Mostly, retro black rifles have been the province of individual builders and small gunsmiths. In the last year, Troy and Colt have gotten into the game with their respective carbines (Colt’s isn’t cataloged yet, but they’ve showed it; Troy sells GAU-5 and XM177E2 clones). But a company in Texas is offering something different from the CAR-15 variants that Troy is selling and Colt has promised (but not yet cataloged): M16A1 rifle clones.

Built with original M16A1 parts on a Brownell’s M16A1 lower (something that Nodak Spud OEMs for Brownell’s), the firearms match the profile and details of the iconic Vietnam-era rifle.

Say hello to My Little Friend:

my little friend

Yep, that’s a semi M16A1 with a (very real) M203, available in several states of NFA-ness (registered Destructive Device (DD), parts to register yourself on a Form 1, unregistered non-DD 37mm launcher or dummy). We believe the 203 is an LMT.

my little friend alternatives

Here’s the Tony Montana view:

my litle friend tony montana view

They are asking a rather mainstream $3,300 for the DD version. Sure, you could build it for less if you took your time and scrounged parts. But not for a whole lot less.

Texas Machine Gun & Ordnance is working to launch a full line of clones, plus other fun stuff (like flamethrowers).

Texas Machine Gun line

Their website is currently an early-days work in progress. But they have several auctions on GunBroker. Among them is an upper modeling the short Colt carbines from the classic caper movie Heat, a non-NFA “XM177” tribute (which uses a later barrel, the wrong diameter at the front sight base, unfortunately), an IDF Clone, and an “M4 GWOT Home Starter Kit” that shows they have a sense of humor (emphasis ours):

Texas Machine Gun & Ordnance “GWOT Home Starter Kit”. This is as close to the off-the-rack, sign the DA2062, M4 many of us were issued in the Global War on Terror. The rifle has a complete kit of Knights Armament rails, MaTech BUIS, and engraving to match an M4. The barrel is a 14.5 pin & welded extended A2 flash-hider, to make it non-NFA. For maximum authenticity, the package also includes a crisp, refreshing can of Rip-It energy drink, reflective belt to ward off all dangers, USGI 30rd magazine, and case. All items are new, except the BUIS, which shows some handling wear.

Gen-you-whine GWOT accessories. Note the authentic background!

Gen-you-whine GWOT accessories. Note the authentic background!

We laugh now. In 2116 collectors will be haggling over genuine reflective belts. (But will they be haggling in Arabic, or Mandarin?).

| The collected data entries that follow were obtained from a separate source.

251
Lattice="11 0 0 0 11 0 0 0 26.2338" pbc="T T T"
O 10.863 9.494 0.037
Hf 7.722 8.111 0.239
O 0.119 4.484 0.345
Hf 5.57 5.529 0.344
O 9.524 7.126 0.279
O 5.788 9.444 0.283
In 9.857 0.255 0.598
O 1.059 0.822 0.609
In 1.776 5.734 0.553
O 3.84 6.424 0.577
O 7.789 0.812 0.691
O 2.865 3.42 1.072
O 2.702 9.642 1.1
In 5.876 0.284 1.405
In 4.245 8.304 1.398
In 0.8 2.872 1.477
O 6.485 7.142 1.627
O 8.632 9.284 1.713
O 9.903 1.954 1.927
In 10.672 8.278 1.925
In 7.971 2.906 2.03
O 3.836 0.967 2.143
O 5.634 4.641 2.118
O 1.439 7.173 2.107
In 1.926 0.02 2.479
O 6.13 2.046 2.535
In 4.272 3.137 2.711
O 1.042 4.662 2.875
O 8.372 4.774 2.904
H 4.115 0.789 3.057
O 0.151 10.059 3.144
O 1.309 1.875 3.336
O 5.74 10.243 3.28
In 6.668 5.906 3.436
O 4.161 7.624 3.376
In 7.541 9.197 3.424
In 10.219 5.301 3.673
In 2.362 6.442 3.809
O 10.027 7.394 3.776
In 10.237 1.451 3.977
O 8.216 2.09 4.103
O 3.506 4.5 4.19
O 7.192 7.559 4.513
In 6.397 0.973 4.596
O 4.422 1.998 4.639
O 2.659 10.544 4.551
In 1.591 3.563 4.666
O 10.443 3.411 4.806
In 4.203 9.043 4.91
O 7.972 10.497 4.958
In 0.796 9.578 5.122
O 2.227 8.014 5.33
O 6.452 4.982 5.401
O 1.259 5.551 5.537
In 8.315 3.562 5.626
O 10.697 0.457 5.719
O 9.239 5.455 5.701
In 8.986 7.476 5.685
In 4.823 3.72 5.826
In 3.223 0.862 6.157
O 5.087 10.672 6.171
O 6.707 2.364 6.268
O 1.841 2.513 6.431
O 10.359 8.873 6.503
O 4.633 7.915 6.664
In 9.003 10.519 6.718
In 10.775 4.92 7.042
In 2.627 6.711 7.015
O 4.196 5.208 7.21
In 6.032 6.336 7.154
O 7.603 7.847 7.194
O 9.642 3.091 7.448
In 0.347 1.555 7.548
O 4.224 2.351 7.454
O 1.893 10.884 7.62
In 6 1.358 7.911
In 5.717 9.327 7.914
O 1.591 5.011 8.127
O 7.4 10.748 8.085
O 10.087 6.433 8.318
O 10.138 0.086 8.424
In 2.976 3.594 8.556
O 7.282 5.126 8.598
O 1.682 7.671 8.577
In 0.386 9.259 8.628
O 4.704 10.95 9.009
In 8.281 7.149 9.095
O 5.957 7.64 9.118
O 1.525 2.151 9.364
In 8.706 3.474 9.362
In 2.67 0.332 9.613
O 6.617 2.363 9.628
In 0.709 6.045 9.721
O 9.569 8.848 9.702
O 10.476 4.325 9.945
In 8.621 10.783 10.017
O 4.058 4.209 10.162
In 6.046 4.47 10.182
O 1.387 9.957 10.445
O 9.321 1.789 10.635
O 6.685 9.989 10.816
In 5.596 0.782 10.881
In 0.364 2.887 11.095
O 7.936 7.285 11.179
In 5.692 7.982 11.174
O 3.627 1.116 11.327
O 7.842 4.246 11.297
O 3.584 7.425 11.279
O 0.464 7.152 11.443
O 1.667 4.747 11.518
O 5.746 5.878 11.73
In 9.694 8.259 11.817
In 3.659 5.412 11.947
In 2.001 8.582 11.876
O 9.036 10.27 12.074
In 8.278 2.573 12.426
O 6.751 1.159 12.504
O 0.984 1.612 12.732
In 7.685 5.849 12.733
O 10.236 3.686 12.852
In 3.069 2.201 13.02
In 0.235 5.511 12.954
O 4.415 3.709 13.111
O 5.822 8.694 13.177
In 7.204 10.243 13.242
In 10.494 0.004 13.324
O 0.196 9.061 13.287
O 9.508 6.785 13.394
O 3.104 9.102 13.55
O 9.279 1.578 14.007
O 7.188 3.486 14.145
O 1.564 3.991 14.237
O 3.989 6.099 14.162
O 3.652 1.021 14.602
Hf 0.123 2.678 14.595
O 6.743 6.018 14.565
O 0.792 6.485 14.721
Hf 4.508 8.116 14.708
O 8.733 9.296 14.691
Hf 5.393 4.347 14.787
In 2.245 10.45 14.834
O 0.51 0.569 15.118
Hf 10.444 8.048 15.118
O 6.897 0.37 15.151
Hf 2.427 5.535 15.511
Hf 7.935 2.234 15.6
O 9.674 3.657 15.637
O 1.186 8.869 15.726
O 6.154 8.429 15.829
O 3.59 3.888 15.922
O 3.856 9.78 16.079
Hf 4.931 0.642 16.191
O 5.899 2.628 16.247
O 9.238 6.559 16.265
O 3.325 7.222 16.313
Hf 7.152 6.86 16.424
Hf 8.085 10.101 16.486
O 9.133 0.862 16.586
O 0.886 2.467 16.595
O 5.704 5.382 16.681
O 10.048 9.423 16.916
Hf 9.392 4.762 17.272
Hf 0.081 0.781 17.387
O 1.734 5.085 17.36
Hf 2.266 8.554 17.379
O 8.029 3.267 17.452
O 6.247 10.733 17.477
O 3.662 1.196 17.619
Hf 2.567 3.153 17.625
O 7.832 8.399 17.751
O 1.523 10.446 17.874
Hf 6.233 4.016 17.979
O 0.653 7.517 18.131
O 7.641 5.643 18.23
O 4.395 3.469 18.546
O 10.604 4.474 18.776
Hf 9.908 8.641 18.808
O 8.47 10.396 18.836
O 1.498 1.702 18.941
O 10.086 1.561 19.038
Hf 6.567 9.697 19.121
O 3.176 9.075 19.188
Hf 2.92 0.184 19.349
Hf 1.2 5.85 19.349
O 5.835 7.864 19.38
O 2.126 3.919 19.623
O 3.133 6.308 19.557
O 9.037 7.219 19.909
O 4.962 10.749 19.909
Hf 0.236 2.948 20.109
O 6.131 4.487 20.067
Hf 7.14 6.416 20.203
O 10.496 9.913 20.25
Hf 8.943 0.609 20.432
Hf 4.083 3.692 20.504
Hf 4.017 7.7 20.495
O 7.206 1.809 20.611
O 0.485 7.434 20.642
O 3.671 1.721 20.78
O 7.169 10.262 21.081
O 0.282 4.924 21.173
O 1.933 10.764 21.209
O 9.595 2.485 21.33
O 8.426 5.151 21.283
Hf 5.611 0.801 21.516
O 5.471 6.676 21.501
Hf 0.835 9.109 21.718
Hf 7.438 3.511 21.824
Hf 9.898 6.541 21.83
O 1.097 2.485 21.979
O 3.196 4.753 21.966
O 7.8 7.602 22.019
O 2.775 8.093 22.031
O 5.371 2.886 22.129
O 9.321 0.125 22.383
O 10.006 8.526 22.645
Hf 2.468 1.077 22.785
O 4.271 10.981 22.764
Hf 8.042 9.568 22.895
Hf 1.324 4.463 22.99
O 6.46 4.82 23.179
O 0.684 6.477 23.178
Hf 10.242 1.8 23.262
Hf 6.454 6.841 23.366
O 8.201 2.763 23.492
O 6.783 0.331 23.603
Hf 4.451 4.444 23.58
O 6.142 8.865 23.634
O 0.834 0.617 23.819
O 3.031 2.837 23.767
O 1.136 9.046 23.816
O 9.276 6.263 23.92
O 10.757 3.667 23.966
O 4.537 6.471 23.961
Hf 2.599 7.321 23.98
O 2.498 5.227 24.507
Hf 5.021 10.315 24.559
Hf 10.461 7.876 24.679
O 8.569 8.988 24.811
O 3.147 0.458 24.92
O 3.501 8.938 24.897
O 9.397 1.161 25.012
Hf 7.464 1.765 25.094
In 9.469 4.726 25.332
O 6.866 6.573 25.403
O 5.018 3.931 25.476
Hf 1.765 10.097 25.54
O 1.269 7.382 25.595
O 5.463 1.151 25.703
In 3.615 2.302 25.751
O 7.92 3.578 26.18

A reaction's end (HHf40In52O158, charge +1), relaxed in HSE06:
251
Lattice="11 0 0 0 11 0 0 0 26.2338" pbc="T T T"
O 10.896 9.538 0.031
Hf 5.403 5.651 0.17
Hf 7.694 8.222 0.218
O 5.821 9.555 0.25
O 9.495 7.237 0.311
O 1.08 0.884 0.535
O 10.941 4.601 0.512
In 9.819 0.252 0.617
O 3.744 6.591 0.586
In 1.708 5.785 0.749
O 7.729 0.913 0.757
O 2.695 3.735 0.93
O 2.813 9.778 1.098
In 0.776 2.882 1.326
In 5.729 0.439 1.375
In 4.3 8.391 1.487
O 3.79 1.369 1.636
O 6.405 7.396 1.706
O 8.633 9.396 1.709
O 9.925 1.981 1.875
In 10.619 8.409 1.924
In 7.975 2.896 1.975
O 5.574 4.788 1.967
O 1.422 7.441 2.099
In 2.072 0.179 2.422
In 4.237 3.272 2.48
O 6.11 2.163 2.643
O 8.316 4.772 2.885
O 1.151 4.944 2.936
O 0.161 10.281 3.097
O 1.386 2.024 3.227
O 5.641 10.3 3.201
In 7.376 9.16 3.317
In 6.606 5.92 3.373
O 4.067 7.647 3.461
In 10.178 5.33 3.561
O 10.077 7.437 3.769
In 10.335 1.474 3.9
In 2.153 6.694 3.861
H 3.957 1.247 3.989
O 8.306 2.078 4.085
O 3.631 4.247 4.205
In 6.497 0.974 4.491
O 7.188 7.538 4.472
O 2.633 10.645 4.52
In 1.637 3.636 4.649
O 4.423 1.689 4.708
O 10.501 3.475 4.689
O 7.884 10.42 4.919
In 4.121 9.068 4.976
In 0.726 9.696 5.072
O 6.476 4.974 5.363
O 2.131 8.166 5.422
In 8.331 3.591 5.559
O 9.29 5.482 5.643
O 1.412 5.6 5.599
In 8.963 7.506 5.637
O 10.649 0.52 5.707
In 4.862 3.692 5.814
O 6.661 2.352 6.177
In 3.158 0.784 6.312
O 4.978 10.552 6.289
O 1.81 2.493 6.407
O 10.309 8.921 6.464
O 4.57 7.834 6.684
In 8.951 10.546 6.674
In 10.794 4.971 7.016
In 6.034 6.315 7.137
In 2.663 6.727 7.062
O 4.225 5.152 7.234
O 7.583 7.811 7.171
O 4.219 2.345 7.406
O 9.628 3.141 7.397
In 0.297 1.596 7.556
O 1.814 10.871 7.691
In 5.991 1.353 7.884
In 5.652 9.318 7.957
O 1.586 5.009 8.144
O 7.357 10.745 8.052
O 10.088 6.446 8.312
O 10.08 0.114 8.396
In 2.991 3.604 8.541
O 7.284 5.125 8.596
O 1.667 7.682 8.599
In 0.363 9.274 8.608
O 4.646 10.996 9.032
In 8.276 7.161 9.077
O 5.943 7.638 9.121
In 8.698 3.488 9.349
O 1.516 2.169 9.36
O 6.609 2.369 9.59
In 2.62 0.352 9.698
In 0.699 6.049 9.725
O 9.555 8.86 9.687
O 10.464 4.329 9.948
In 8.597 10.791 10.006
O 4.055 4.189 10.17
In 6.041 4.473 10.176
O 1.339 9.955 10.474
O 9.31 1.799 10.62
O 6.662 10.002 10.776
In 5.572 0.802 10.884
In 0.359 2.897 11.101
O 7.934 7.287 11.165
In 5.686 7.988 11.177
O 7.831 4.241 11.298
O 3.577 7.421 11.274
O 3.609 1.136 11.383
O 0.45 7.149 11.446
O 1.663 4.75 11.526
O 5.743 5.886 11.718
In 9.687 8.261 11.811
In 1.992 8.572 11.882
In 3.662 5.407 11.955
O 9.028 10.267 12.068
In 8.282 2.571 12.431
O 6.758 1.153 12.489
O 0.963 1.597 12.722
In 7.679 5.853 12.723
O 10.238 3.683 12.863
In 0.226 5.51 12.952
In 3.043 2.236 13.08
O 4.44 3.707 13.111
O 5.827 8.697 13.173
O 0.194 9.047 13.294
In 7.208 10.245 13.252
In 10.503 10.995 13.31
O 9.501 6.781 13.388
O 3.107 9.085 13.553
O 9.285 1.564 14.006
O 7.201 3.46 14.159
O 1.607 3.928 14.221
O 3.985 6.091 14.159
O 3.65 1.009 14.621
Hf 0.126 2.656 14.6
O 6.742 5.997 14.558
O 0.788 6.439 14.731
Hf 4.512 8.1 14.712
O 8.736 9.278 14.69
Hf 5.411 4.323 14.794
In 2.251 10.427 14.846
O 0.518 0.55 15.117
Hf 10.447 8.033 15.123
O 6.909 0.354 15.153
Hf 2.44 5.513 15.517
Hf 7.949 2.21 15.612
O 9.689 3.637 15.65
O 1.2 8.833 15.735
O 6.165 8.403 15.823
O 3.606 3.869 15.925
O 3.867 9.757 16.085
Hf 4.938 0.625 16.202
O 5.914 2.606 16.258
O 9.242 6.533 16.267
O 3.338 7.197 16.32
Hf 7.162 6.835 16.424
Hf 8.095 10.076 16.49
O 9.155 0.832 16.587
O 0.905 2.449 16.596
O 5.722 5.358 16.685
O 10.047 9.36 16.907
Hf 9.404 4.743 17.287
Hf 0.105 0.769 17.394
O 1.758 5.066 17.37
Hf 2.282 8.529 17.397
O 8.046 3.243 17.465
O 6.261 10.708 17.474
O 3.674 1.173 17.631
Hf 2.584 3.13 17.636
O 7.818 8.369 17.761
O 1.537 10.419 17.878
Hf 6.251 3.996 17.991
O 7.653 5.622 18.242
O 0.673 7.495 18.154
O 4.413 3.447 18.55
O 10.623 4.451 18.782
Hf 9.918 8.613 18.814
O 8.489 10.367 18.824
O 1.513 1.676 18.945
O 10.103 1.543 19.038
Hf 6.578 9.668 19.12
O 3.183 9.036 19.223
Hf 2.934 0.151 19.37
Hf 1.221 5.827 19.368
O 5.843 7.839 19.44
O 2.143 3.892 19.629
O 3.156 6.277 19.594
O 9.065 7.175 19.905
O 4.981 10.732 19.9
Hf 0.255 2.924 20.12
O 6.145 4.472 20.08
Hf 7.153 6.396 20.224
O 10.508 9.877 20.257
Hf 8.962 0.585 20.425
Hf 4.102 3.659 20.512
O 7.227 1.787 20.6
Hf 4.03 7.662 20.554
O 0.516 7.407 20.675
O 3.671 1.694 20.795
O 7.196 10.235 21.059
O 0.298 4.901 21.177
O 1.943 10.727 21.218
O 9.614 2.463 21.334
O 8.431 5.134 21.314
Hf 5.642 0.766 21.524
O 5.484 6.639 21.585
Hf 0.854 9.079 21.748
Hf 7.456 3.479 21.826
Hf 9.912 6.529 21.845
O 1.101 2.459 21.997
O 3.222 4.715 21.965
O 7.821 7.591 22
O 5.391 2.85 22.131
O 2.789 8.024 22.099
O 9.345 0.107 22.372
O 10.019 8.511 22.66
O 4.281 10.918 22.723
Hf 2.505 1.058 22.792
Hf 8.053 9.556 22.882
Hf 1.332 4.446 23.001
O 6.489 4.757 23.23
O 0.617 6.428 23.225
Hf 10.26 1.766 23.27
Hf 6.562 6.776 23.407
O 6.794 0.299 23.518
O 8.244 2.737 23.483
Hf 4.451 4.392 23.594
O 6.184 8.806 23.669
O 0.853 0.566 23.813
O 3.029 2.813 23.797
O 9.175 6.278 23.933
O 1.149 8.995 23.856
O 10.796 3.627 24.038
Hf 2.621 7.292 24.07
O 4.658 6.393 24.179
O 2.543 5.226 24.43
Hf 5.045 10.298 24.54
Hf 10.457 7.87 24.711
O 8.593 9.048 24.812
O 3.172 0.448 24.855
O 3.511 8.933 24.918
O 9.381 1.089 25.006
Hf 7.466 1.757 25.074
In 9.442 4.718 25.31
O 4.959 3.916 25.521
O 6.922 6.601 25.483
Hf 1.785 10.136 25.52
O 5.498 1.169 25.571
O 1.23 7.293 25.614
In 3.557 2.259 25.838
O 7.933 3.537 26.131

Here are a couple examples of their base M16A1 clone, priced at $1,225 plus $50 shipping to your FFL:


Their description:

This is one of Texas Machine Gun & Ordnance’s new retro rifle line, that’s a SEMI-AUTO ONLY M16A1 replica (it’s not a machine-gun). It is available with either a grey A1 style lower, or a black one that is engraved to match a USGI M16A1. It is also available with your choice of a duckbill, 3 prong, or M16A1 flash-hider. Stocks are used by in excellent condition, and all internal parts are brand new, with Sons of Liberty Gunworks’ BCGs. Gun comes with one 20rd magazine, sling, and case.